Self-growth by getting out of your comfort zone
When you’re in your comfort zone, you’re in stasis. Your muscles lose their mass and atrophy. You don’t leave space for yourself to grow. You don’t leave space for hope or anticipation or excitement: each of which are in certain ways types of discomfort.
Physical discomfort #
You know that feeling after you’ve worked out and your muscles ache? You did some push ups, did some jogging, took a spin on a bike, or exercised with some kettle bells. If you didn’t overdo it, you’ll feel a slight pain–a slight discomfort. That’s you growing.
This is the type of growth and discomfort most people are probably familiar with, as it’s a real visceral feeling of growth they experience in their bodies. Working with your physical health is such an accessible way for you to learn to experience self-growth.
If you’re not doing anything now, it can be as easy as taking 5 minutes a day. Need help on how to get started? I like to do some simple stretches every morning with these exercises:
- Toe touches
- Shoulder rolls
- Chest stretch
- Standing quad stretch
Emotional discomfort #
If you’re like most people, you likely have feelings of doubt, fear, and anxiety. These emotions are especially strong in times of distress such as breaking up with a partner or when you’re feeling lost in life. In these especially difficult situations, it’s hard to be able to practice self-growth, as you’re in such an emotionally trying place that attempts to grow can actually be harmful for you: it’s like you’re poking on a gaping wound that’s already bleeding–it’s not going to help.

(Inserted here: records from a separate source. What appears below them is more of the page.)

Calculated properties

compound	case	method	remark	quadrupole coupling C_Q of ⁷¹Ga [MHz]	field-gradient asymmetry η
reduced-density amorphous InGaZnO4 (ρ = 4.75 g cm⁻³)	Ga atom (bonded to 5 O at 1.90 to 1.99 Å), defect-free, melt-quenched sample 5	r²SCAN	such values missed their lab check; a learned potential made the glass	11.4	0.62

CdZn3S4 (space group Cm), (010) surface, 9.6 Å film; PBEsol; electron affinity 3.8 eV
Sr2ZnPAs (space group P21/m), (100) surface plane, thickness t = 21.1 Å; PBEsol+D3(BJ); electron affinity 2.0 eV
Simulation summary

Q: What does r2SCAN give for a Ga atom (bonded to 4 O; 3.89 Å from the defect) at an O vacancy (charge 0; the missing O was bonded to 2 In and 1 Ga; nearest metals Ga at 1.6 Å, In at 1.7 Å, In at 2.5 Å, In at 3.5 Å and In at 3.5 Å) in amorphous InGaZnO4 (cooled at 270 K/ps) (remark: not checked against measurements; a learned potential made the glass; with the core hole its sign may differ)?
A: The initial-state Ga 1s binding-energy shift (relative to its element's mean in the defect-free film) is 0.22 eV and the initial-state Ga 1s binding-energy shift (relative to the same atom without the defect) is 0.02 eV.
According to r²SCAN, Sc2SnSb in Cmcm has an elastic-constant Debye temperature T<sub>D</sub> of 295.1 K.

DFT results

[HSE06@PBE] NaAgClBr (R3m, rhombohedral): calculated Eg = 3.6 eV
[LDA+SOC] Ga2PAs (P3m1): calculated Eg = 0.7 eV [measured: Ga2PAs (alloy, F-43m): band gap 2.0 eV (300 K)]
[HSE06@PBE] ordered Ge0.5Si0.5O2 (Cc, monoclinic): calculated Eg = 6.2 eV
[HSE06] ordered Si0.875Ge0.125 (P-43m, cubic): calculated Eg = 1.0 eV
[HSE06@PBE] Ga3P2As (Imm2, orthorhombic): calculated Eg = 1.9 eV
[PBEsol] Hf2TiSiO8 (I-4m2, tetragonal): calculated Eg = 3.9 eV
[PBE+D3] brucite (MgH2O2), isolated sheet, thickness of 5 layers: calculated Eg = 4.2 eV
[PBE] TiSi, (100)-cut slab, about 7 Å thick, with hafnium in place of the outermost titanium: calculated Eg = 0.0 eV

Pd(111)/MoSi2(110) stack; r2SCAN+rVV10; equilibrium interfacial distance d0 2.07 Å
Ta(110) on Hf-ended SrHfO3(010) (orthorhombic perovskite structure); r2SCAN+rVV10; equilibrium interfacial distance d0 2.23 Å
Rh(111) on YF3(111) (β-YF3 structure); r2SCAN+rVV10; equilibrium interfacial distance d0 2.00 Å
Zn(0001)/Li3PO4(110) stack; r2SCAN+rVV10; equilibrium interfacial distance d0 2.53 Å
Nb(110)/Si-terminated Ti3SiC2(0001) stack; r2SCAN+rVV10; equilibrium interfacial distance d0 1.99 Å
CuZn(110) on SiC(11−20) (4H structure); r2SCAN+rVV10; equilibrium interfacial distance d0 1.91 Å
TiN(001)/La-terminated La2SiO5(010) stack; r2SCAN+rVV10; equilibrium interfacial distance d0 2.05 Å
Ru(0001)/B-terminated TaB2(0001) stack; r2SCAN+rVV10; equilibrium interfacial distance d0 1.87 Å
Ti(0001) on Al-ended Ti3AlC2(0001) (312 MAX structure); r2SCAN+rVV10; equilibrium interfacial distance d0 2.27 Å
Ti(0001) on Sc2Si2O7(110) (thortveitite structure); r2SCAN+rVV10; equilibrium interfacial distance d0 1.67 Å
Li(110) on Hf-ended SrHfO3(010) (orthorhombic perovskite structure); r2SCAN+rVV10; equilibrium interfacial distance d0 1.69 Å
Cu(111)/baddeleyite-structured HfO2(−111) stack; r2SCAN+rVV10; equilibrium interfacial distance d0 1.76 Å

When Ba2IrZnO6 in Fm-3m, no. 225 is calculated with HSE06 (remark: doubtful: it includes the strain energy of another functional's geometry), the formation energy per atom is -1.8 eV atom⁻¹.

We ran SOGGA11 on TaTiVWS8 in P2/m, no. 10 (remark: doubtful: it includes the strain energy of another functional's geometry) and found that its formation energy per atom is -0.9 eV atom⁻¹.

When In2Se3S2 in Cm is calculated with LDA, the formation energy per atom is -0.4 eV atom⁻¹.

When Rh3Co4Ti in Pmm2, no. 25 is calculated with PBEsol, the formation energy per atom is -0.1 eV atom⁻¹.

When SrAgSn in P-62m, no. 189 is calculated with vdW-DF2, the formation energy per atom is -0.5 eV atom⁻¹.

We ran BEEF-vdW on Mn2FeAs in F-43m, no. 216 (remark: doubtful: it includes the strain energy of another functional's geometry) and found that its formation energy per atom is 0.0 eV atom⁻¹.

We ran PET-OMat-S (machine-learned potential) on LiSmAu2P2 in P-3m1, no. 164 and found that its formation energy per atom is -0.8 eV atom⁻¹.

We ran PBEsol on CuGaTi2S6 in R3, no. 146 and found that its formation energy per atom is -0.9 eV atom⁻¹.

We ran PET-OMat-S (machine-learned potential) on CoPtZrSi2 in F222, no. 22 and found that its formation energy per atom is -0.8 eV atom⁻¹.

When Ni8Cd in I4/mmm, no. 139 is calculated with SCAN+rVV10 (remark: doubtful: it includes the strain energy of another functional's geometry), the formation energy per atom is 0.1 eV atom⁻¹.

We ran HSE06 on SrZrTeO6 in P312, no. 149 and found that its formation energy per atom is -2.5 eV atom⁻¹.

When TaV3Ir2Co4 in Cmmm, no. 65 is calculated with r2SCAN, the formation energy per atom is -0.2 eV atom⁻¹.

We ran PET-OMat-S (machine-learned potential) on HfZr3P4 in P-3m1 and found that its formation energy per atom is -1.4 eV atom⁻¹.

We ran HSE06 on Mn2FeCoC4 in I-4, no. 82 (remark: doubtful: it includes the strain energy of another functional's geometry) and found that its formation energy per atom is 1.0 eV atom⁻¹.

We ran rVV10 on CAl4Cl6O in R3m, no. 160 and found that its formation energy per atom is -1.1 eV atom⁻¹.

We ran LDA on Sr4Mg4SnSb3 in Pm, no. 6 (remark: doubtful: it includes the strain energy of another functional's geometry) and found that its formation energy per atom is -0.7 eV atom⁻¹.

We ran PBEsol on LaCoGe3 in I4mm and found that its formation energy per atom is -0.7 eV atom⁻¹.

We ran optB88-vdW on Zr4PdNi in I422, no. 97 and found that its formation energy per atom is -0.4 eV atom⁻¹.

We ran MACE-MPA-0 (machine-learned potential) on MgCoIrSn in F-43m, no. 216 and found that its formation energy per atom is -0.2 eV atom⁻¹.

When FePSe4 in C2/m, no. 12 is calculated with rev-vdW-DF2, the formation energy per atom is -0.2 eV atom⁻¹.

When Bi2Sb2SeTe5 in Cm, no. 8 is calculated with r2SCAN (remark: doubtful: it includes the strain energy of another functional's geometry), the formation energy per atom is -0.2 eV atom⁻¹.

When Cu4RuAl5 in P4/mmm is calculated with SOGGA11, the formation energy per atom is -0.3 eV atom⁻¹.

When USn in R-3m, no. 166 is calculated with PBEsol, the formation energy per atom is 0.1 eV atom⁻¹.

When 3R-NbS2 in R3m is calculated with r2SCAN+D3(BJ), the formation energy per atom is -1.3 eV atom⁻¹. When NbS2 (phase not stated) is measured, the formation enthalpy is -356 kJ/mol (298.15 K).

Instead, it’s better to wait for a time when you’re in a safe space for yourself where you can be receptive to learning how to navigate new emotional states for yourself.
Let’s say you’re feeling anxious about talking to someone at a party. Give yourself the opportunity to believe in yourself and have faith that you can have a worthwhile conversation with someone new. Maybe you’re not used to having that confidence, but it’s a great practice to help in your emotional self-growth.
Another example might be if you’re feeling lonely you could let yourself feel that loneliness just a little more rather than trying to patch it up by being with other people. It can make you feel a bit vulnerable, despite experience just within yourself, but the small amount of discomfort can help you build both understanding and resilience: both of which are great to have more of in your journey of personal growth.
Intellectual discomfort #
Self-growth isn’t just about saying you’ll do things and doing them. Growth only really makes sense in the context of where you are today, where you were before, and the goals you have for yourself in the future.
You have to do the work to define what your growth means, and this includes:
- Defining your goals
- Being mindful of the experiences you’re having
- Learning from those experiences
- Reflection on the journey and the accomplishment of your goals
When you’ve been able to measure your growth, you know you’ve grown. It’s your job to do this yourself, and it’s work. You could try to outsource it to others, but that’s not really self-growth (do we call that other-growth?).
Defining your goals will give you clarity and keep you focused, and it may not necessarily be fun, but that’s part of the discomfort.
Other forms of intellectual discomfort for self-growth include:
- Learning a new skill
- Reading a book
- Writing your thoughts out
Existential discomfort #
We don’t often see ourselves in different ways. You may want to be a better person tomorrow, but who is that better person you’ll see in the mirror?
After watching the Billie Eilish documentary and hearing interviews with her, it was inspiring to hear her speak about how she gave the director full creative control, especially given all the footage they had of her before her stardom. I’m sure there was plenty of cringe-worthy material that gave her goosebumps when she saw it. But it’s real and it’s raw, just like we are all are, and the way we saw ourselves in the past can become something else in the present and the future.
This type of self examination can be uncomfortable for a lot of people, and most of us don’t much time examining and questioning our own egos. It’s not uncommon for someone who starts practicing meditation to come upon a wall inside themselves that was built by their own egos to defend themselves. The ego doesn’t like to be challenge, and yet, it’s a through this self-built wall where we have room to grow.
Every challenge is an opportunity to improve #
There’s a light at the end of those dark tunnels even if we haven’t learned to open our eyes yet to see where that light is. It can sometimes be easier than others, but it almost always takes work, and that’s what makes it worthwhile: overcoming the challenges is what makes the experience of self-growth so satisfying.
That’s not to say you should be in a constant state of turmoil. I recommend that you still make time to celebrate your wins and give yourself to just exist and soak in the blue sky above you and to enjoy every sandwich.
I hope your journey of growth continues with moments of anticipation, illumination, and small bits of discomfort.